◆ ABOUT THIS EXERCISE ◆
For the listing that follows, give again exactly the lines from the one with "remark: doubtful: the" to the one with "formation energy: -1.51 eV per atom", including both.

◆ EXERCISE DATA ◆
□ □ □ □ □ □ □

GGA-PBE predicts that the (001) surface of Cr3S4-type FeTi2S4 in C2/m (15.8 Å film) has a calculated energy band gap of 0.00 eV.
PBE0@PBE predicts that monoclinic Bi2Sb2STe5 in Pm has a calculated energy band gap of 1.07 eV.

Computed values

a-HfO2 slab with 6.7 surface OH per nm², reaction O-H* + Ru(tmm)(CO)3 → O-Ru(CO)3(tmm·H)* (Ru(tmm)(CO)3 = tricarbonyl(trimethylenemethane)ruthenium) at a full inhibitor layer of butanethiol (bound by BuSH + OH* → C4H9S* + H2O; 3.3 per nm²), 10 Pa gas pressure, 1.19 nm² cell; transition-state theory on optB88-vdW//r²SCAN+rVV10 (remark: not checked against measurements; from a constrained structure, not a true saddle; one patch of a glass that a learned potential made; the product can fall back, so it assumes a further step that takes 1 s; the true top may be higher; with estimated vibrations); log10 of the net rate per site in s⁻¹, ignoring competing reactions (150 °C) -23.2; log10 of the net rate per site in s⁻¹, ignoring competing reactions (250 °C) -21.5; log10 of the net rate per site in s⁻¹, ignoring competing reactions (350 °C) -20.4
single Mo adatom on the Cu(111) surface whose outermost layer is one-quarter Ta; PBEsol (remark: the same calculation in r2SCAN+rVV10 missed its lab check on metal adatoms; the adatom is metastable, as it's lower once it enters or rearranges the surface; the adatom is partly embedded, or the surface buckles under it; functionals disagree on its spin; the added element's arrangement is assumed); adsorption energy from the free atom (negative if bound) -4.407 eV
bare TiN(100), reaction TiCl4 → TiCl3* + Cl* at a full inhibitor layer of acetic acid (bound by AcOH → C2H3O2* + ½ H2; 5.6 per nm²), less one molecule per cell,, 1.78 nm² cell, gas at 10 Pa; transition-state theory on optB88-vdW//r²SCAN+rVV10 (remark: not checked against measurements; from a constrained structure, not a true saddle; the product can fall back, so it assumes a further step that takes 1 s; with estimated vibrations); log10 of the net rate per site in s⁻¹, ignoring competing reactions (150 °C) -4.6; log10 of the net rate per site in s⁻¹, ignoring competing reactions (250 °C) -3.6; log10 of the net rate per site in s⁻¹, ignoring competing reactions (350 °C) -3.6
amorphous In-Ga-Zn-O (In:Ga:Zn = 2:1:1), O atom (bonded to 2 In and 2 Ga; 3.24 Å from the defect) at interstitial H (charge -1; as a hydroxyl; nearest metals In at 2.8 Å, In at 2.8 Å, In at 2.9 Å, In at 3.0 Å and In at 3.1 Å); LAK on r²SCAN geometries (remark: such values missed their lab check; a learned potential made the glass; it may ionize in a larger cell; metals trap two of the electrons, and in HSE06 such forms are almost never as stable as charge +1; includes a lasting rearrangement of the glass); quadrupole coupling C_Q of ¹⁷O 3.91 MHz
Computed values

We ran LDA on CoPt3Cu3 (R3m) and found that its total magnetic moment per atom is 0.23 μB per atom.
We ran HSE06 on a Fe7Si(100) slab (I4/mmm) (thickness t = 7.9 Å) and found that its total magnetic moment per atom is 2.41 μB per atom.
When a nanosheet of MoTlOI4 (C2) (3 layers thick) is calculated with optB86b-vdW+U (remark: not the ground state), the total magnetic moment per atom is 0.14 μB per atom.
When an In2MnZr2S6(010) slab (C2/m) (thickness t = 5.4 Å) is calculated with r²SCAN+rVV10 (remark: not the ground state), the total magnetic moment per atom is 0.45 μB per atom.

DFT results

SCAN run on GeHf2O6Sn, two-dimensional structure, +1% biaxial strain in its plane finished: effective mass of electrons = 1.11 m0
PBEsol run on O6PbSnTi2 (No. 99), +1.5% biaxial strain in the (110) plane, other dimensions held (remark: doubtful) finished: effective mass of electrons = 0.95 m0
PBEsol run on Mg2InGa3O8 (R-3m), -1.6% biaxial strain in the (0001) plane finished: effective mass of electrons = 0.28 m0
mBJ run on Cd3S3Se2Zn2 (No. 160), -4.5% uniaxial strain along [1-100] finished: effective mass of electrons = 0.22 m0
PBEsol run on AlInO3 (No. 8) finished: effective mass of electrons = 0.26 m0
rev-vdW-DF2 run on Sn7ZnO8 (Cm), +1% uniaxial strain along [100] finished: effective mass of electrons = 0.48 m0
GLLB-SC run on GeP, two-dimensional structure finished: effective mass of electrons = 0.27 m0
PBE run on SnCdSSe (Pmm2) (remark: doubtful) finished: effective mass of electrons = 0.33 m0
r2SCAN run on Se4SnTi (No. 82) finished: effective mass of electrons = 0.62 m0
LDA run on CdMg3S3Te (P3m1), -1% biaxial strain in the (0001) plane finished: effective mass of electrons = 0.18 m0
rev-vdW-DF2 run on GeO2Pb (No. 8) finished: effective mass of electrons = 0.48 m0
r2SCAN run on defect chalcopyrite CdGa2Se4, -3% biaxial strain in the (001) plane finished: effective mass of electrons = 0.17 m0; vs experiment: unstrained CdGa2Se4 (I-4): electron mass = 0.14 m_e (single crystal, 13 K, analysis of measured exciton spectra)
PBEsol run on ordered Si0.25Ge0.75O2 (No. 71), at 6 GPa finished: effective mass of electrons = 0.30 m0
PBE run on β-N4Si3, -1% uniaxial strain along [1-100] finished: effective mass of electrons = 0.50 m0; vs experiment: N4Si3 (amorphous): electron mass = 0.5 m_e (film, approximate value)
r2SCAN run on ZrSiO4 (F-43m), at 5 GPa finished: effective mass of electrons = 0.66 m0
PBEsol run on Se2W, two-dimensional structure, +0.5% biaxial strain in its plane finished: effective mass of electrons = 0.33 m0
PBE+D3 run on CaClNSr (No. 160) finished: effective mass of electrons = 0.60 m0
AM05 run on Al5InSb6 (No. 157) finished: effective mass of electrons = 0.15 m0
PBEsol run on ordered Cs0.5Rb1.5Se3 (No. 8) finished: effective mass of electrons = 0.51 m0
BLYP+U run on BiClMnS2 (No. 12), +1% biaxial strain in the (001) plane finished: effective mass of electrons = 0.45 m0
r2SCAN run on AlBa2O6Ta (No. 225) finished: effective mass of electrons = 0.93 m0
r2SCAN run on PbSrZr2O6 (P4/mmm) (remark: doubtful) finished: effective mass of electrons = 0.82 m0
BLYP run on LaO3Sc (No. 140) finished: effective mass of electrons = 1.03 m0
PBE run on GeHf2O6 (C222), at 2 GPa finished: effective mass of electrons = 0.61 m0
PBE run on AlAs, -2.4% uniaxial strain along [001] finished: effective mass of electrons = 0.34 m0; vs experiment: unstrained AlAs (zincblende, F-43m): electron mass = 0.35 m_e (300 K)
vdW-DF-cx run on orthorhombic MgGeN2 (Pna21), +3% biaxial strain in the (001) plane, other dimensions held finished: effective mass of electrons = 0.22 m0
LDA run on O2Ti (No. 137), at 8 GPa finished: effective mass of electrons = 0.65 m0; vs experiment: O2Ti (anatase, I41/amd) at ambient pressure: electron mass = 1 m_e (approximate)
PBE+rVV10L run on MgLa2O4 (I4/mmm), +1.6% uniaxial strain along [110] finished: effective mass of electrons = 0.58 m0
LDA run on PbZrO3 (Amm2), -1.6% biaxial strain in the (010) plane finished: effective mass of electrons = 0.32 m0
rev-vdW-DF2 run on Ge3S2Se2Sn (No. 6), +3% biaxial strain in the (001) plane, other dimensions held finished: effective mass of electrons = 0.30 m0
r²SCAN+rVV10 run on NiPSe3 (No. 146), +1.5% biaxial strain in the (0001) plane finished: effective mass of electrons = 1.38 m0
PW91 run on BaS3Ti (No. 156) finished: effective mass of electrons = 0.85 m0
Simulation summary

| Compound | Case | Method | Remark | log10 of the Eyring rate constant per bond (s⁻¹) at 80 °C and 1 M etchant |
|---|---|---|---|---|
| the aqueous oxidation of the Si-Si bond of Si(OSiH3)2(SiH3)-SiH3 (a cluster model of silicon under its native oxide) by peracetic acid | 3 further explicit waters, etchant at 1 mol/L, multistep oxidation | ωB97M-V/C-PCM//B3LYP-D4 | this method missed its lab check; the change with temperature is unreliable | -3.6 |
| Si–O bond cleavage in Si(OH)3-OSi(OH)3 (a cluster model of SiO2) by HF2⁻ in aqueous solution | associative pathway, 6 additional explicit waters, etchant concentration 1 mol/L | PBE0-D3(BJ)/SMD//B3LYP-D4 | this method missed its lab check; the change with temperature is unreliable | 4.9 |
| Ga–P bond cleavage in Ga(OH)2(H2O)-PH2 (a cluster model of GaP) by OH⁻ in aqueous solution | 2 more waters included explicitly, 1 mol dm⁻³ etchant, proceeds by hydrolysis | LC-ωPBE-D3(BJ)/SMD//B3LYP-D4 | this method missed its lab check; the change with temperature is unreliable; the metal has fewer neighbors than in many solids, so may react far more easily than its film; the metal may hold too few waters; ωB97M-V's barriers on metals are below measured ones | -1.9 |
| Si-N bond breaking by F⁻ (aqueous, SiO_xN_y cluster model Si(OSiH3)2(NH2)-NHSiH3) | associative pathway, 3 additional explicit waters, etchant concentration 1 mol/L | r2SCAN-D4/SMD//B3LYP-D4 | this method missed its lab check; the change with temperature is unreliable; ωB97M-V's Si-N barriers are far below those from measured etch rates | 0.1 |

r2SCAN+rVV10 predicts that Hg1 O3 V1 (No. 14) (remark: without LO-TO splitting) has a top optical phonon of 995 cm⁻¹.

r²SCAN predicts that Cd2 Tm2 Zn15 (No. 166) has a density of 8.47 g/cm³, an energy above competing phases of 14 meV/atom and a states at Fermi level of 0.22 per eV per atom.

HSE predicts that O1 Si1 Sr3 (No. 167) has a theoretical band gap of 0.63 eV. Measurements on O1 Si1 Sr3 (Pnma) find an optical gap of 0.84 eV (from a Tauc plot for a direct gap, at room temperature, by diffuse reflectance, on a pressed powder).

r2SCAN+rVV10 gives lead fluoroberyllate (No. 121) a net moment of 0.00 μB per atom.

HSE predicts that Au1 Na1 Te1 (No. 62) has a theoretical least direct gap of 1.75 eV and a theoretical band gap with spin-orbit coupling of 1.57 eV.

GGA-PBEsol predicts that orthorhombic mercuric oxide has a volume of 16.4 Å³ per atom. Measurements on it find a volume of 16.07 Å³/atom (diffraction).

r2SCAN, for the best-conducting or the mean polarisation gives CsCl-type ScAl an energy of the lowest plasmon for the best-conducting or the mean polarisation of 14.53 eV.

r2SCAN, for the best-conducting or the mean polarisation predicts that RhBi2 (P21/c) has an energy of the lowest plasmon for the best-conducting or the mean polarisation of 15.10 eV.

rev-vdW-DF2 predicts that alpha-tin monosulfide (No. 62) has a volume of 24.6 Å³ per atom. In the lab, it shows a volume of 24.19 Å³/atom (diffraction).

BEEF-vdW predicts that Cs1 Li1 O3 Te1 (No. 160) has a volume of 25.1 Å³ per atom.

r²SCAN gives B6 Lu1 Mn2 (No. 71) a volume of 8.9 Å³ per atom.

r²SCAN predicts that C2 Fe1 Tb1 (No. 38) has an energy of formation of -0.29 eV per atom.

r2SCAN+rVV10 predicts that Br1 I1 Tl1 (No. 119) has a least plasma energy over polarisations of 0.13 eV, a share of sunlight that a flat surface absorbs of 60 %, a plasmonic quality −ε1/ε2 at 633 nm of 0.00, a reflectance at 633 nm of 41 % and a contrast of the reflectance between polarisations at 633 nm of 79 points.

a calculation of effective masses (r2SCAN on HSE06+D3's structure, without spin-orbit coupling) predicts that LaCdI5 (C2/m) has a hole mass in the lightest direction of 0.64 mₑ, a hole mass in the heaviest direction of 2.15 mₑ, a holes' distance to the next band at their edge of 0.37 eV, an electrons' least distance to the next band, among the states near their edge of 0.14 eV, a holes' least distance to the next band, among the states near their edge of 0.13 eV and a distance from the electrons' edge to the other spin's of 0.00 eV.

HSE predicts that F4 Sn1 Tl2 (No. 42) has a theoretical band gap of 2.87 eV.

GGA-PBE predicts that Li2InGa (F-43m) has a volume of 17.9 Å³ per atom.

Simulation summary

Compound  Space group  Functional  Result  experiment
ZnSO4  Cmcm, no. 63  DFT (r2SCAN)  B/G ratio 1.78; longitudinal wave speed cL 5.86 km/s; speed of sound (transverse waves) 3.32 km/s; mean sound velocity vm 3.69 km/s; Debye temperature 493 K; κL,min 1.4 W/mK  -
SnTaZr  I4/mmm, no. 139  DFT (r2SCAN)  shear modulus 46.5 GPa; elastic modulus (E) 125 GPa; Poisson's ratio 0.35; crystal density 10.2 g/cm³; B 138 GPa; universal anisotropic index 6.3  -
Pt3Mg2Y  P4/mmm, no. 123  DFT (r2SCAN)  density of states at the Fermi level 0.28 per eV per atom  -
CuPdIrLa2  P4/nmm, no. 129  DFT (r2SCAN)  400–700 nm absorption cross section per volume of a sphere in water in the small-particle limit 13 μm²/μm³; 700–1350 nm absorption cross section per volume of a sphere in water in the small-particle limit 5.4 μm²/μm³  -
Cu5Y6  Immm, no. 71  DFT (r2SCAN)  resistivity–mean free path product along the worst axis 30.4 ×10⁻¹⁶ Ω m²  -
AlCaBa  I4mm, no. 107  DFT (r2SCAN)  unscreened Drude ħω_p 2.21 eV; position of the lowest plasmon resonance 9.01 eV; −ε1/ε2 at 633 nm 0.69; αs (opaque sample) 40 %; luminous transmittance T_lum for a 10 nm thin film 44 %; ⟨ε2^inter⟩ (800–2500 nm) 38  -
Y8C3NS4  R-3m, no. 166  DFT (r2SCAN)  resistivity–mean free path product along the worst axis 38.6 ×10⁻¹⁶ Ω m²  -
Ti5CrRu4  P4/mmm  DFT (r2SCAN)  N_3d(EF) of Ti in states/(eV·Ti atom) 0.41; N_3d(EF) of Cr in states/(eV·Cr atom) 0.88; N_4d(EF) of Ru in states/(eV·Ru atom) 0.14  -
Cu2Sr2O5  Ima2, no. 46  DFT (r2SCAN)  average volume per atom 13.0 Å³/atom  -
Sr4N2S  Cmcm, no. 63  hybrid DFT (HSE06)  theoretical minimum direct band gap 1.57 eV; theoretical electronic band gap Eg with SOC included 1.32 eV  -
Fe3Si  Pm-3m, no. 221  DFT (r2SCAN)  Fe local moment 2.65 μB; Si local moment -0.16 μB  Fe3Si (Fm-3m): ordered moment = 1.2 μB (for Fe)
Zn6P5  R-3c, no. 167  DFT (r2SCAN)  first-neighbor distance r(P–P) 2.16 Å; minimum zinc–phosphorus bond distance d_min 2.38 Å  -
PdYAs  P63mc, no. 186  DFT (r2SCAN)  minimum palladium–arsenic bond distance d_min 2.51 Å; minimum yttrium–arsenic bond distance d_min 3.00 Å  -
NbOF3  Aem2, no. 39  r²SCAN+rVV10  B/G ratio 1.28; longitudinal wave speed cL 5.06 km/s; speed of sound (transverse waves) 3.13 km/s; mean sound velocity vm 3.45 km/s; Debye temperature 440 K; κL,min 1.2 W/mK  -
GaPSe4  C2/c  r²SCAN+rVV10  theoretical band-gap energy 1.40 eV  -
ScSrLiBr6  P-31c, no. 163  r²SCAN+rVV10  per-atom electron population of the occupied Sc(3d) states 1.5; per-atom electron population of the occupied Br(4p) states 5.6; normalized first moment of the occupied Br 4p projected density of states about the VBM -1.32 eV  -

orthorhombic BaYAgS2Se in Cmcm, V_Se^× defect, 36-atom supercell | HSE06 | calculated widest gap near the Fermi level 1.755 eV | calculated gap between filled and empty levels 1.755 eV
rhombohedral HgZn5Se6 in R3, Zn_i^× defect, 24-atom supercell | HSE06 | calculated widest gap near the Fermi level 1.154 eV | calculated gap between filled and empty levels 1.154 eV
α-SrTa2O6, Hf_Sr defect, 1 of 4 replaced | N12 | calculated widest gap near the Fermi level 3.474 eV | calculated gap between filled and empty levels 0.000 eV [observed: undoped SrTa2O6 (orthorhombic, Pnma): band gap = 4.4 eV]
K2Pd3Se4 in Fddd, neutral He interstitial, 36-atom cell | HSE06 | calculated widest gap near the Fermi level 1.537 eV | calculated gap between filled and empty levels 1.537 eV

{"compound": "alpha-Al2O3", "space_group": "R-3c", "system": "Hf-La pair (Hf_Al–La_Al)", "method": "DFT-HSE06", "M_tot (q = +2) [Bohr magnetons]": 1, "M_tot (q = +1) [Bohr magnetons]": 0, "M_tot (q = 0) [Bohr magnetons]": 1, "M_tot (q = -1) [Bohr magnetons]": 2}
{"compound": "baddeleyite-type HfO2", "system": "Ca-N pair (Ca_Hf–N_O)", "method": "DFT-HSE06", "transition level (0/-2) above E_v [eV]": 2.44, "transition level (0/-2) below E_c [eV]": 3.25, "triple acceptor level (-2/-3) above E_v [eV]": 2.50, "triple acceptor level (-2/-3) below E_c [eV]": 3.19}
{"compound": "Li2CN2", "space_group": "I4/mmm", "system": "P on N's site, in the growth that favours it most", "method": "r²SCAN with HSE06 band edges", "midgap formation energy [eV]": 2.21}
{"compound": "Ti2GaC0.5N0.5", "space_group": "P63/mmc", "system": "random mixed crystal", "method": "DFT-r2SCAN", "enthalpy of mixing [meV per atom]": -15.1, "alloy interaction parameter [eV per shared site]": -0.242, "density [g/cc]": 5.59, "excess volume over the linear Vegard interpolation between end members [%]": 0.0}
{"compound": "YScO3", "space_group": "P63cm", "system": "N substitutional on O, growth environment in which the defect forms most readily, lattice site 4b (1/3, 2/3, 0.25)", "method": "r²SCAN with HSE06 band edges", "energy of formation for net charge +3 with the electron chemical potential at the VBM [eV]": -1.13, "energy of formation for net charge +2 with the electron chemical potential at the VBM [eV]": -0.51, "energy of formation for net charge 0 with the electron chemical potential at the VBM [eV]": 1.80, "energy of formation for net charge -1 with the electron chemical potential at the VBM [eV]": 3.85}
{"compound": "Pr3InO (111)", "space_group": "Pm-3m", "system": "top layer half a plane of O, then Pr3In", "method": "DFT-r2SCAN", "mean tensile surface stress (τ_11 + τ_22)/2 [N/m]": 0.6}
{"compound": "LiCrP2S6", "space_group": "C2/c", "method": "DFT-HSE06", "calculated single-layer band gap [eV]": 3.32}
{"compound": "GaAl7N8", "space_group": "Cm", "system": "N vacancy, site 4b at 0.15 0.25 0.17", "method": "DFT-HSE06", "remark": "further charges may be stable", "photoluminescence linewidth at 300 K for recombination of a valence-band hole with the defect in charge state 0 [eV]": 0.63}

Computed values

Calculations on an In atom (bonded to 6 O; 3.56 Å from the defect) at an O vacancy (charge 0; the missing O was bonded to 2 In and 1 Ga; nearest metals Ga at 1.1 Å, In at 2.0 Å, In at 3.0 Å, Zn at 3.2 Å and In at 3.6 Å) in melt-quenched amorphous InGaZnO4 (quench rate 270 K/ps) with LAK on r2SCAN geometries (remark: such values missed their lab check, which had only other elements; a learned potential made the glass; includes a lasting rearrangement of the glass) yield a quadrupole coupling C_Q of ¹¹⁵In of -125 MHz.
Calculated properties

## ZrV2O6H2, 2D form
DFT (PBE) results
electron affinity: 5.06 eV

## CsRbK2Nb4O12 (space group I4/mmm)
MACE-MPA-0 (machine-learned potential) results
elastic Debye temperature: 611.4 K

## ZnSiN2 (zinc silicon nitride) (space group P3m1), O_N (next to 3 Si and 1 Zn), 1 in 18
r2SCAN+D3(BJ) results
remark: doubtful: it includes the strain energy of another functional's geometry
substitution energy: 0.67 eV

## (100)-oriented ordered Ge0.5Si0.5O2 surface (space group P-42_1m), 4.3 Å film
DFT-LDA results
remark: doubtful: it includes the strain energy of another functional's geometry
surface energy: 1.46 J/m²

## NbWS3Se (space group P3m1), neutral S vacancy (site 3 of 3), 24-atom cell
PBE+D3(BJ) results
remark: doubtful
density of states within about 0.4 eV of the Fermi level: 0.428 states/eV per atom

## LiCl (lithium chloride) (space group P3m1)
DFT (PBE) results
lattice constant a: 3.923 Å
lattice constant c: 6.276 Å

## CsLaNF (space group R3m)
DFT (PBE) results
volume: 23.1 Å³ per atom

## LaYO3 (lanthanum yttrium oxide) (space group P3m1), (11-20) slab, 7.6 Å film
DFT-LDA results
calculated band gap: 2.91 eV

## alpha-cadmium diphosphide, Va_Cd⁰, 24-atom cell, Cd-rich
PBEsol+D3(BJ) results
remark: doubtful
formation energy: 2.79 eV

## AlSe (aluminum monoselenide) (space group C2/m), 2D form, 2 layers
HSE06@PBE results
calculated band gap: 2.17 eV

## (11-20)-oriented LiBaBi surface (space group P-6m2), 12.1 Å film
DFT (PBEsol) results
remark: doubtful: the gap is so narrow that the bands may be crossed or inverted
calculated smallest direct gap: 0.066 eV

## (11-20)-oriented HfMoN2 surface (space group P-6m2), 4.5 Å film
vdW-DF-C09 results
density of states within about 0.2 eV of the Fermi level: 0.548 states/eV per atom

## HfSSe (space group Cm)
PBE+D3(BJ) results
formation energy: -1.51 eV per atom

## (0001)-oriented hexagonal tungsten disilicide surface, 6.6 Å film
PET-MAD-S 1.6+D3(BJ) (machine-learned potential) results
surface energy: 2.44 J/m²

## ordered SnS1.5Se0.5 (space group P3m1), Sb_Sn (site 4 of 4), 1 in 12
PBE+D3(BJ) results
lattice constant a: 3.713 Å
lattice constant c: 23.44 Å
mean distance from the doped site to its 6 nearest neighbours: 2.644 Å
change in volume per atom: -0.011 %

## RuPdSi4 (space group R-3m), Va_Si⁰ (4-fold site), 24-atom cell, from the pure elements
DFT (PBE) results
formation energy: 0.97 eV

## CdZnSSe (space group P3m1), Al substituting for Zn (site 3 of 3), 1 in 9
MACE-MPA-0 (machine-learned potential) results
substitution energy: -0.05 eV

## CdSnF6 (space group R-3), In_Cd, 1 in 4
DFT (PBEsol) results
substitution energy: 0.19 eV

## Al3PAs2 (space group I-4m2), neutral As vacancy, 54-atom cell, from the pure elements
RPBE results
remark: doubtful: it includes the strain energy of another functional's geometry
formation energy: 3.62 eV

## 2H-tungsten ditelluride, S_Te, 1 in 16
rev-vdW-DF2 results
calculated widest gap near the Fermi level: 0.751 eV
calculated gap between filled and empty levels: 0.751 eV
experimental value: WTe2 (1T', 6-layer polytype): band gap 0.06 eV (quantum spin Hall monolayer on bilayer graphene/6H-SiC, scanning tunneling spectroscopy)

## TiSi (titanium monosilicide) (space group Cmmm), (010) slab, 10.3 Å film
DFT (PBEsol) results
surface energy: 1.40 J/m²

## V2Fe2BiSb (space group P-4m2)
r2SCAN meta-GGA results
bulk modulus: 164 GPa

## YInSc4Ga2N8 (space group C222)
PET-OMAD-S (machine-learned potential) results
formation energy: -1.21 eV per atom

## (101)-oriented MoSi2-type FeAl2 surface (space group I4/mmm), 14.0 Å film
DFT (PBEsol) results
remark: doubtful
surface energy: 2.58 J/m²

□ □ □ □ □ □ □

◆ WRITTEN SOLUTION ◆
remark: doubtful: the gap is so narrow that the bands may be crossed or inverted
calculated smallest direct gap: 0.066 eV

## (11-20)-oriented HfMoN2 surface (space group P-6m2), 4.5 Å film
vdW-DF-C09 results
density of states within about 0.2 eV of the Fermi level: 0.548 states/eV per atom

## HfSSe (space group Cm)
PBE+D3(BJ) results
formation energy: -1.51 eV per atom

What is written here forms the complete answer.